BTW, you’re on to something when you point out that you couldn’t necessarily reinvest a small cash flow at the same rate as what the overall property earns. That’s why there is a reinvestment rate variable for those who use Modified Internal Rate of Return as part of their investment analysis. But that’s a chapter for another day ;)
Hi, wow thank you so much for taking the time to answer my question! Your book has been a huge help to me in understanding a lot of concepts and for that I am definitely grateful. I also respect how you made this material, which could so easily be very dull and academic, actually incredibly readable and accessible.

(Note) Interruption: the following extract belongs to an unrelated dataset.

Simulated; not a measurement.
{"molecule": "AsMe2", "what": "The cross section and rate for the ionisation of dimethylarsenic by electrons, with its polarisability, in the gas", "formula": "C2H6As", "ligands": {"Me": "methyl"}, "about": "Each species is calculated as one molecule in vacuum, in its lowest form found. Molecules are chosen to fill series, and some have never been made.", "series": ["The ions of MMe2, in the gas", "The ions of AsX2, in the gas", "The ions of AsH₂₋ₙMeₙ, in the gas", "The ions of AsMeₙ, in the gas"], "method": {"structure": "The lowest form found of the neutral, a doublet, from starts that the learned potential OrbMol-v2 proposed. It was relaxed in ωB97X-D3(BJ), in PySCF.", "cross_section": "The binary-encounter-Bethe (BEB) model of Kim and Rudd (Phys. Rev. A 50, 3954), a formula with no fitted constant, on the binding and kinetic energies of Hartree–Fock orbitals from PySCF 2.15.1. Those are in def2-TZVP. The highest level is moved to ωB97M-V's vertical ionisation energy, and the others keep Hartree–Fock's, which are often too deep. The rates depend strongly on those levels, so they're rougher than the peak. It's the total over all the ions that a collision gives, but leaves out excitation followed by autoionisation. Atoms beyond Ne have that basis uncontracted, and SBKJC core potentials, after Huo and Kim (Chem. Phys. Lett. 319, 576). Ionisation from those cores is left out.", "dipole_and_polarisability": "ωB97M-V without its VV10 term, in PySCF, with all electrons in x2c-TZVPPall and diffuse functions. The polarisability is the electronic part alone, from the dipole in small static fields."}, "checks_against_measurements": ["On 21 measured peak cross sections of main-group molecules (organics, etchants and a few radicals), BEB is off by a mean of 1.41 Å² (15.7%), which passes the limit of 20% that was set beforehand, as do its trends. It had no case like this one, so this counts as unchecked.", "The rates, and the cross sections away from the peak, aren't checked.", "On 16 measured polarisabilities (of hydrides, halides, three metallocenes and OsO4), ωB97M-V is off by a mean of 0.31 Å³ (3.6%), which passes the limit of 6% that was set beforehand, as do its trends. It had no case like this one, so this counts as unchecked."], "vertical_ionisation_energy_eV": {"ωB97M-V": 7.89, "PBE0-D3(BJ)": 7.99, "r²SCAN-D4": 8.09, "B2GP-PLYP-D3(BJ)": 7.94, "CCSD(T)": 7.97}, "Hartree–Fock_orbitals_[binding_eV,kinetic_eV,electrons]": [[8.6, 15.7, 1, "moved to the ionisation energy"], [9.6, 19.7, 1], [10.1, 20.8, 1], [11.8, 26.3, 2], [15.0, 26.4, 4], [15.6, 24.3, 3], [15.9, 23.3, 1], [18.5, 17.9, 1], [20.1, 18.6, 1], [25.2, 33.6, 2], [26.7, 27.5, 2], [305.4, 435.9, 4]], "BEB_cross_section_Å²": {"8 eV": 0.0179, "10 eV": 0.406, "12 eV": 1.09, "15 eV": 2.23, "20 eV": 4.55, "30 eV": 7.7, "50 eV": 9.93, "70 eV": 10.2, "100 eV": 9.58, "200 eV": 7.27, "500 eV": 4.12, "1000 eV": 2.46}, "its_peak": {"eV": 64, "Å²": 10.2}, "BEB_rate_coefficient_for_Maxwellian_electrons_m³_per_s": {"kT = 2 eV": {"value": 5.7e-16, "with_the_methods'_highest_and_lowest_ionisation_energies": [5.2e-16, 5.7e-16]}, "kT = 3 eV": {"value": 3.5e-15, "with_the_methods'_highest_and_lowest_ionisation_energies": [3.3e-15, 3.5e-15]}, "kT = 5 eV": {"value": 1.8e-14, "with_the_methods'_highest_and_lowest_ionisation_energies": [1.8e-14, 1.8e-14]}, "kT = 10 eV": {"value": 8.1e-14, "with_the_methods'_highest_and_lowest_ionisation_energies": [8e-14, 8.1e-14]}}, "in_ωB97M-V": {"dipole_moment_D": 1.03, "mean_polarisability_Å³": 8.96}, "atoms_in_ωB97X-D3(BJ)_Å": "As 0.000 0.000 0.000; C 1.620 -0.309 -1.061; H 2.457 0.258 -0.645; H 1.881 -1.370 -1.048; H 1.456 0.005 -2.092; C 0.735 -0.677 1.687; H -0.015 -0.606 2.476; H 1.035 -1.722 1.576; H 1.612 -0.094 1.977", "run_times": ["ωB97X-D3(BJ) relaxations of a neutral species, with its vibrations, and its single points in four functionals and with spin–orbit coupling, and its ions at that structure, its Hartree–Fock orbitals and its dipole in small fields, in PySCF (9 atoms): 388 s on 4 vCPUs (AMD EPYC)."]}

Your answer, however, brought me right back to the original reason for my question. You said, “if you had received all of that money at once, today, then you could have gone out and invested it all and made more money with it.” But what reason is there to think that you could actually have that money today to reinvest and make more money with? If you don’t have the money yet, you don’t have the money, so I’m struggling to see where the opportunity cost is for something that you don’t have and - in the case of the profits, at least - have never had. Unless you have identified some other investment stream that could net you immediate returns (in which case, surely, you would pick that investment!), then how can you speculate that there is even a chance of having your investment profits any sooner? I mean, $20k is only more valuable for me today than it is in a year if I actually could have it today, right? What am I missing?
Hi @David Sienema -
Thanks for your kind words about my book — and sorry if my answer cast more shadows than light on your question. Permit me to try again.

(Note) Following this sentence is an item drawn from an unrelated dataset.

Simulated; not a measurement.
{"formula": "CsRh5S8", "space_group": "C2/m", "property": "refractive index and optical absorption", "method": {"name": "r²SCAN by independent particles, moved to HSE06's gap, without excitons, local fields, phonons or spin–orbit coupling", "program": "dft", "known_error": "In our tests on 54 crystals with direct gaps over 1.2 eV, it missed the refractive index measured below the gap by 3% on average, while Abbe numbers were about a quarter too high, and absorption near the edge was often only half the measured."}, "notes": ["The onsets share the error of HSE06's gap. In our tests on 13 compounds of Ru, Rh or Os without moments, to which it gave under 2.3 eV, HSE06's gap was always wider than the measured one, by 0.35 eV on average.", "Coordinates of k are in the reciprocal axes of the conventional cell."], "structure": {"cell": {"a": 18.174, "b": 3.527, "c": 8.685, "beta": 105.73}, "sites": [["Cs", "2a", 0, 0, 0], ["Rh", "2d", 0, 0.5, 0.5], ["Rh", "4i", 0.1599, 0, 0.4728], ["Rh", "4i", 0.2028, 0, 0.8289], ["S", "4i", 0.0778, 0, 0.6349], ["S", "4i", 0.2619, 0, 0.3444], ["S", "4i", 0.323, 0, 0.0162], ["S", "4i", 0.412, 0, 0.6622]], "relaxed_in": "r²SCAN", "starting_structure": "a calculated one from the Alexandria database"}, "values": {"refractive_index_at_long_wavelengths": 3.61, "electronic_permittivity": 13.0, "refractive_index_at_589_nm": 4.91, "refractive_index_at_589_nm_by_polarisation": {"at 22° from c": 4.16, "at 37° from a": 4.63, "along b": 5.83}, "birefringence_at_long_wavelengths": 0.346, "birefringence_at_589_nm": 1.665, "abbe_number": null, "onset_of_direct_absorption_at_1_per_μm_eV": 1.74, "onset_above_band_gap_eV": 0.35, "onset_of_direct_absorption_at_10_per_μm_eV": 1.85, "direct_absorption_at_589_nm_per_μm": 21, "efficiency_of_an_ideal_solar_cell_0.5_μm_thick_by_direct_absorption_percent": 21.2}, "ground_state": {"method": "r²SCAN", "program": "dft", "energy_above_hull_meV_per_atom": 0, "magnetic_order": "none"}, "notes_on_the_results": {"notes": ["Every transition is moved up by 0.74 eV, which makes the least direct gap 1.74 eV, as in HSE06. The band gap in HSE06 is 1.39 eV, and without phonons nothing is absorbed between the two.", "The transition across r²SCAN's least direct gap, at a point near k = (0.18, 0.22, −0.23), is weak: its Kane energy 2|p|²/m is 0.13 eV, as a mean over polarisations. The first transition at that point whose mean Kane energy is 1 eV or more lies 1.00 eV higher.", "The polarisations' onsets lie close together: their spread, from where one reaches 1 per μm to where all do, is 0.03 eV.", "Up to 9 eV, the mean ε₂, smoothed by 0.1 eV, has a peak of 20 at 2.5 eV.", "Light of 589 nm lies above the direct gap, so the index there is the real part of a complex one, which we haven't tested and which can change fast with the wavelength. The mean index doesn't rise from 656 nm to 486, where it is 5.11 and 4.13, so it has no Abbe number.", "Sunlight (AM1.5G) offers 33.3 mA/cm² above the band gap of 1.39 eV, of which a film 500 nm thick on a mirror, with no reflection at its front, absorbs 21.3 by direct transitions. With only the radiative loss of a perfect absorber with that gap, a film's efficiency would be 21.2%. With so indirect a gap a real film also absorbs with a phonon's help, as silicon does, and could be far more efficient.", "The remaining notes are on the crystal's structure and ground state.", "At its size, the gap in r²SCAN is typically 20 to 40% too narrow, by our tests, and can be under half the real one."]}, "run_times": {"this_property": ["HSE06 single point with band energies (14 atoms, 60 k-points, bands at 8 k-points): 29 s on 16 vCPUs (AMD EPYC).", "r²SCAN single point with independent-particle optics (14 atoms, 144 k-points, 149 bands, k·p interpolation between the k-points): 2.0 min on 4 vCPUs (Intel Xeon).", "r²SCAN single point with independent-particle optics (14 atoms, 144 k-points, 1 k-point for the optics, 45 empty bands): 53 s on 4 vCPUs (Intel Xeon).", "Together these used 19 vCPU-minutes."]}}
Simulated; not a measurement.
{"formula": "Mg2SnO4", "space_group": "Imma", "property": "point defect", "of": {"defect": "interstitial H"}, "method": {"name": "HSE06 supercell at one k-point, with the atoms held where r²SCAN left them after a search in PBEsol, and corrected for its size", "program": "VASP 6.6.1, with our DFT code for the band gap and the permittivities, and pydefect 0.10.1 for the correction"}, "notes": ["Charges from +1 to −1 were calculated, in a supercell of 84 atoms whose images lie 10.5 Å apart. There, at one mean-value k-point, away from Γ, VASP relaxed twelve defect structures with PBEsol, and then, with r²SCAN, the best at each charge that the defect held. A relaxation stops, often at its first step in the second functional, once it is predicted to gain under 4 meV more in the first or 8 meV in the second, and that gain is counted. One that runs out of steps may have up to 50 meV left. The size correction (after Kumagai and Oba) uses a static permittivity of 7.5 to 8.8 by axis.", "VASP then ran HSE06 on three of the defect's structures and on the perfect cell, with the atoms held. Those are the states that were stable in r²SCAN or might become so, and the hybrid hasn't tested any other charge. The valence-band top is the perfect cell's highest level, moved by r²SCAN's step from its k-point to the true top, and the gap of 4.5 eV is HSE06's by our DFT code. These values leave out spin–orbit coupling, which hardly changes the ground state's gap.", "Only its likeliest places were calculated, so a lower one may have been missed. Only the nearest neighbours are listed, so longer bonds may be left out.", "The remaining notes are on the crystal's structure and ground state.", "The gap in r²SCAN is typically 20 to 30% too narrow, by our tests."], "caution": "Some of these results are doubtful; see the notes after them.", "structure": {"cell": {"a": 6.046, "b": 6.216, "c": 8.596}, "sites": [["Mg", "4c", 0.25, 0.25, 0.25], ["Mg", "4e", 0, 0.25, 0.6371], ["Sn", "4a", 0, 0, 0], ["O", "8h", 0, 0.0181, 0.2357], ["O", "8i", 0.2334, 0.25, 0.0037]], "relaxed_in": "r²SCAN", "starting_structure": "a calculated one from the Materials Project"}, "values": {"host_band_gap_eV": 4.48, "stable_charges": [1, 0], "further_charges_may_be_stable": true, "transition_levels": [{"charges": "+1/0", "above_valence_band_eV": 4.41, "below_conduction_band_eV": 0.07, "kind": "shallow donor"}]}, "ground_state": {"method": "r²SCAN", "program": "our DFT code", "energy_above_hull_meV_per_atom": 10, "magnetic_order": "none"}, "notes_on_the_results": {"notes": ["As the Fermi level rises through the gap, the defect's charge goes from +1 to 0. (+1/0) is shallow: no deeper state of its electron was found, and a hydrogen-like model with a calculated band mass of 0.33 free-electron masses binds it by roughly 0.069 eV. No negative state was found to be stable in the gap (but no starting structure put a second electron into the first one's distortion).", "Counting from the valence-band top, the study from r²SCAN's energies, in the same gap, has (+1/0) at 4.24 eV. That study's energy at a charge of 0 isn't plain r²SCAN's, whose self-interaction tends to spread a carrier. The trapped electron's energy is taken from its orbital, as calculated in the same structure without that carrier. Not all of that study's levels are settled.", "At a charge of +1, it has 1 O at 1.03 Å.", "A shallow level's depth isn't the hybrid's own, since the model takes its mass and permittivity from the study in r²SCAN. HSE06 often makes so wide a gap too narrow, by a few tenths of an eV or, in the widest, by over 2 eV, so levels may lie further from one edge or both than is given, and one just inside the true gap may be missed.", "The remaining notes are on the crystal's structure and ground state.", "The crystal lies 10 meV per atom above another structure of this formula, one from Alexandria in space group P4_122."], "on_the_method": {"known_error": "This sort of defect wasn't checked systematically, but donors' levels deeper than 0.1 eV were 0.3 eV from measured ones on average, and anion vacancies' 0.5 eV."}}, "run_times": {"this_property": ["Our DFT code, r²SCAN single point (14 atoms, 4×4×4 k-mesh): 9 s on 4 vCPUs (AMD EPYC).", "Our DFT code, HSE06 single point with band energies (14 atoms, 3×3×3 k-mesh, bands at 1 k-point): 14 s on 16 vCPUs (AMD EPYC).", "Our DFT code, r²SCAN single point with band energies (14 atoms, 5×5×5 k-mesh, bands at 4 k-points): 11 s on 4 vCPUs (AMD EPYC).", "Our DFT code, r²SCAN DFPT Γ-point phonons, permittivity and Born charges with their ground state (14 atoms, 4×4×4 k-mesh, further k-points of its own for the field's response): 23 s on 16 vCPUs (AMD EPYC).", "pydefect, finite-size charge corrections, 20 runs: 1 to 4 s each on 4 vCPUs (AMD EPYC), summing to 62 s.", "Its runs, timed or not, include those on the perfect crystal, and the semilocal search for the defect's structures."]}}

I’m not suggesting that the process of discounted cash flow analysis implies that you actually receive future earnings in hand today. Rather, the DCF is a process you can use to estimate the value of an asset and potentially compare it to a competing opportunity.
Think of it this way: The stream of future cash flows is an asset, same as any other tangible asset you might buy, like a Tesla or a Rembrandt. How do you decide how much you are willing to pay for it? Fortunately, it’s a bit more straightforward with a piece of income-producing real estate than it is with an Old Master. The asset you’re buying is a series of future cash flows — including the proceeds of the resale at the end of your holding period, which is your final cash flow in this series — but the value to you is not the sum of their face values. Rather, it’s the sum of their discounted values, discounted at rate that you would consider to be a suitable rate of return for a successful investment.

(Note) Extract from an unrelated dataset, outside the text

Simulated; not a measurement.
{"formula": "BaPd3Ge", "space_group": "Imma", "property": "optical response and colour of a metal", "method": {"name": "r²SCAN", "program": "dft", "known_error": "In our tests on 21 metals, its reflectance near 633 nm missed the measured one by 4 percentage points in the median, but by 19 to 28 in copper, TiN and AuAl₂, and in an earlier test by 38 in VN."}, "notes": ["The spectrum is that of independent particles, without local fields or spin–orbit coupling. The free electrons' damping isn't calculated, but taken as 0.1 eV. The transitions between bands are smeared by 0.1 eV, and their lifetimes, which would smooth peaks and dips, are left out.", "A reflectance is a flat surface's at normal incidence, and the colour is that of its mirror reflection in daylight. They and ε are means over polarisations. The film is free-standing and has that mean ε, and the sunlight is AM1.5G. The sphere is far smaller than the wavelength, and a value for a range is a mean over photon energy.", "The lowest plasmon is taken as the first energy at which ε₁ rises through zero with an ε₂ under 2, or under 5 if that zero is sharp. The strongest peak of energy loss can lie far higher. Over 8 eV ε₁ often grazes zero, so the plasmon can be many eV wide, and another zero could have counted. Its energy hasn't been tested against measurement."], "structure": {"cell": {"a": 5.772, "b": 9.41, "c": 8.024}, "sites": [["Ba", "4e", 0, 0.25, 0.4452], ["Pd", "4e", 0, 0.25, 0.89], ["Pd", "8g", 0.25, 0.5345, 0.25], ["Ge", "4a", 0, 0, 0]], "relaxed_in": "r²SCAN", "starting_structure": "a calculated one from the Alexandria database"}, "values": {"unscreened_plasma_energy_of_free_electrons_eV": 3.46, "least_unscreened_plasma_energy_over_polarisations_eV": 3.33, "polarisation_of_plasmon_and_onset": "none, as they are those of the mean ε", "lowest_plasmon_eV": 10.88, "interband_onset_eV": null, "reflectance_percent": {"450 nm": 53, "550 nm": 50, "633 nm": 49, "650 nm": 50}, "permittivity_at_633_nm": {"ε1": 2.0, "ε2": 17}, "interband_ε2": {"0.5 eV": 27, "0.75 eV": 18, "1 eV": 19, "1.25 eV": 15, "1.5 eV": 15, "2 eV": 16, "3 eV": 9.7, "5 eV": 4.6}, "colour_CIELAB": {"L*": 76, "a*": 0, "b*": -3, "C*": 3}, "sunlight_absorbed_by_an_opaque_piece_percent": 48, "daylight_through_a_10_nm_film_percent": 27, "width_of_hyperbolic_range_eV": 0.0, "absorption_of_a_small_sphere_in_water_um2_per_um3": {"400 to 700 nm": 18, "700 to 1350 nm": 7.0}, "mean_interband_ε2_from_800_to_2500_nm": 18}, "ground_state": {"method": "r²SCAN", "program": "dft", "energy_above_hull_meV_per_atom": 28, "magnetic_order": "none"}, "notes_on_the_results": {"notes": ["The free electrons' plasma energy is 3.46 eV (3.4 along a, 3.6 along b and 3.3 along c). The mean ε₁ first rises through zero at 1.11 eV, but with an ε₂ of 17 that is too damped to count as a plasmon. The lowest zero that is sharp, or has little loss, is the plasmon at 10.88 eV.", "Up to 8 eV, the mean ε₂ of the transitions between bands has a local peak of 20 at 1.8 eV. It is already over 1 at 0.3 eV, the lowest energy that is looked at, so no onset is given. A clear window, in which it stays under 1 just above the plasmon, is looked for only where the plasmon lies under 5 eV.", "At 633 nm, by axis, ε is 3.3 + 14i along a, 6.4 + 17i along b and −3.8 + 19i along c. Depending on the polarisation, it reflects 45% along a, 46% along b and 57% along c, a contrast of 12 points.", "The absorption of a small sphere of it in water has no strong, clear peak between 0.5 and 5 eV, but rises to 76 μm² per μm³ by 5 eV. The sphere's plasmon needs ε₁ near −3.5 and a small ε₂.", "From 7.07 eV to 8 eV, the highest that is looked at, ε₁ is negative for one polarisation and positive for another, and that is the widest of several such stretches. But to count as hyperbolic it has to be larger in size than ε₂ in both, and no such range is 0.05 eV wide. Within that stretch it comes nearest at 7.40 eV, where ε is 0.38 + 3.4i along a, 0.24 + 3.5i along b and −0.36 + 3.5i along c.", "The remaining notes are on the crystal's structure and ground state.", "The crystal lies 28 meV per atom above another structure of this formula, one built by analogy with a form of BaPd₃P, in space group I4_1md."]}, "run_times": {"this_property": ["r²SCAN single point with independent-particle optics (10 atoms, 288 k-points, 144-point k-mesh for the optics, 181 bands, k·p interpolation between the k-points): 2.8 min on 4 vCPUs (AMD EPYC)."]}}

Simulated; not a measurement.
{"formula": "Ti2Pt2GaSb", "space_group": "I-42d", "property": "surface energy and band edges", "of": {"face": "(1 1 2)", "terminations": ["Ti, with Ti at 0.09 Å and 2 Pt at 0.92 Å beneath it as cut", "GaSb, with 2 Pt at 0.88 Å beneath it as cut"]}, "method": {"name": "r²SCAN on a slab, with HSE06 for the band edges that are marked so", "program": "dft", "known_error": "In our tests on ten faces, ionisation energies were on average 0.4 eV off in HSE06 and 0.8 in r²SCAN, and up to 1.1 and 1.7 too low (MgO), and seven faces' affinities 0.3 and 0.4 eV off on average, and up to 0.9 and 1.2; the surface energy is untested."}, "notes": ["The band edges given are the crystal's own.", "The surface stress is rough: in our test on one face of a metal, it went from 0.8 to 1.9 N/m with the mesh and the thickness.", "The cut breaks 9.4 Ti–Ga (2.96 to 3.04 Å), 9.4 Ti–Sb (3.04 to 3.11 Å), 6.2 Ti–Pt (2.56 to 2.71 Å), 3.1 Pt–Ga (2.60 Å) and 3.1 Pt–Sb (2.67 Å) bonds per nm², for the two new faces together.", "The slab's two sides differ, so its energy and stress are their means, and any pair of numbers is in the order of the terminations.", "The slab is bare and stoichiometric. A learned potential (PET-OMat) chose its cut and starting positions, from which r²SCAN relaxed it, with its middle held. A reconstruction may have been missed.", "The remaining notes are on the crystal's structure and ground state.", "In an intermetallic compound, boride, carbide or silicide of a transition metal, the gap in r²SCAN can be too wide as well as too narrow.", "With spin–orbit coupling a gap in r²SCAN is usually too narrow, so it needn't be nearer the real one than the gap without."], "caution": "Some of these results are doubtful; see the notes after them.", "values": {"mean_surface_energy_J_per_m2": 1.58, "ionisation_energy_eV": [3.87, 5.1], "electron_affinity_eV": [2.94, 4.18], "ionisation_energy_hse06_eV": [4.19, 5.22], "electron_affinity_hse06_eV": [2.77, 3.8], "work_function_eV": [3.61, 4.85], "mean_tensile_surface_stress_averaged_over_directions_N_per_m": 0.1, "outer_atoms_move_out_from_slab_middle_A": [{"Ti": -0.22}, {"Ga": -0.45, "Sb": -0.01}]}, "structure": {"cell": {"a": 6.087, "c": 12.15}, "sites": [["Ti", "8c", 0, 0, 0.2438], ["Pt", "8d", 0.2412, 0.25, 0.125], ["Ga", "4a", 0, 0, 0], ["Sb", "4b", 0, 0, 0.5]], "relaxed_in": "r²SCAN", "starting_structure": "a calculated one from the Open Quantum Materials Database", "slab": {"atoms": 60, "thickness_A": 17.6, "surface_cell": {"a": 7.45, "b": 8.61, "gamma": 90.0}}}, "ground_state": {"method": "r²SCAN", "program": "dft", "energy_above_hull_meV_per_atom": 0, "magnetic_order": "none"}, "notes_on_the_results": {"notes": ["The slab has no gap, because its faces have states of their own or charge passes between them. Moments or a larger reconstruction could open a gap and lower the energy.", "HSE06 was run on a mesh that is coarse for a slab with no gap, so its band edges are less sure.", "The surface stress isn't converged with thickness: a thinner slab gives 0.3 N/m.", "The values leave out spin–orbit coupling, which takes the crystal's gap from 0.92 to 0.81 eV, and can move both band edges."]}, "run_times": {"this_property": ["The learned potential PET-OMat, first guess at the structure, which DFT may not use (12 atoms): 7 s on 4 vCPUs (Intel Xeon).", "The learned potential PET-OMat, screening and relaxations of candidate slabs, 3 runs (at most 128 atoms): from 38 s (1 face) to 5.2 min (13 faces) on 16 vCPUs (AMD EPYC), summing to 6.8 min.", "r²SCAN single point, 21 runs: from 26 s (24 atoms, 20 k-points, cell with vacuum) to 6.6 min (60 atoms, 56 k-points, cell with vacuum) on 16 vCPUs, summing to 39 min.", "r²SCAN single point, 7 runs: from 47 s (12 atoms, 150 k-points) to 2.3 min (24 atoms, 105 k-points) on 4 vCPUs (Intel Xeon), summing to 9.2 min.", "r²SCAN relaxation in a fixed cell, 13 runs (cell with vacuum): from 33 s (24 atoms, 12 k-points, 6 steps) to 3.5 min (60 atoms, 25 k-points, 6 steps) on 16 vCPUs, summing to 15 min.", "HSE06 single point with band energies (12 atoms, 75 k-points, bands at 1 k-point): 46 s on 16 vCPUs (Intel Xeon).", "r²SCAN single point with band energies (12 atoms, 75 k-points, bands at 1 k-point): 20 s on 4 vCPUs (Intel Xeon).", "r²SCAN single point with band energies, 3 runs (cell with vacuum): from 77 s (36 atoms, 20 k-points, bands at 20 k-points) to 4.5 min (72 atoms, 15 k-points, bands at 14 k-points) on 16 vCPUs (Intel Xeon), summing to 9.8 min.", "HSE06 single point, 5 runs (cell with vacuum): from 2.5 min (24 atoms, 9 k-points) to 9.8 min (48 atoms, 6 k-points) on 16 vCPUs (Intel Xeon), summing to 25 min.", "Together these used 26 vCPU-hours.", "These runs were for 5 cuts of its faces together."]}}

So if you calculate that the discounted value of the projected future cash flows from this property — say each value is discounted at 10% per year — equals $20,000, then you would be willing to spend $20,000 to purchase that asset because you would then expect to get a 10% return on your investment.
It doesn’t mean that purchasing the property is going to put $20k in your hand today, day one. It does suggest that you have cash available today to invest, presumably $20k (remember, investing means you have skin in the game), and you expect to receive an income stream in return for that investment at a rate of return acceptable to you.
In short, the DCF process is a method of valuation, and it’s a decision-making process. Is the discounted income stream going to be worth the price you pay for it? If not, DCF is telling you that you would probably want to take your money elsewhere.
Thank God for questions and conversations like these. Can we have more of these and less "should I open an LLC...... well it depends on your goals" threads.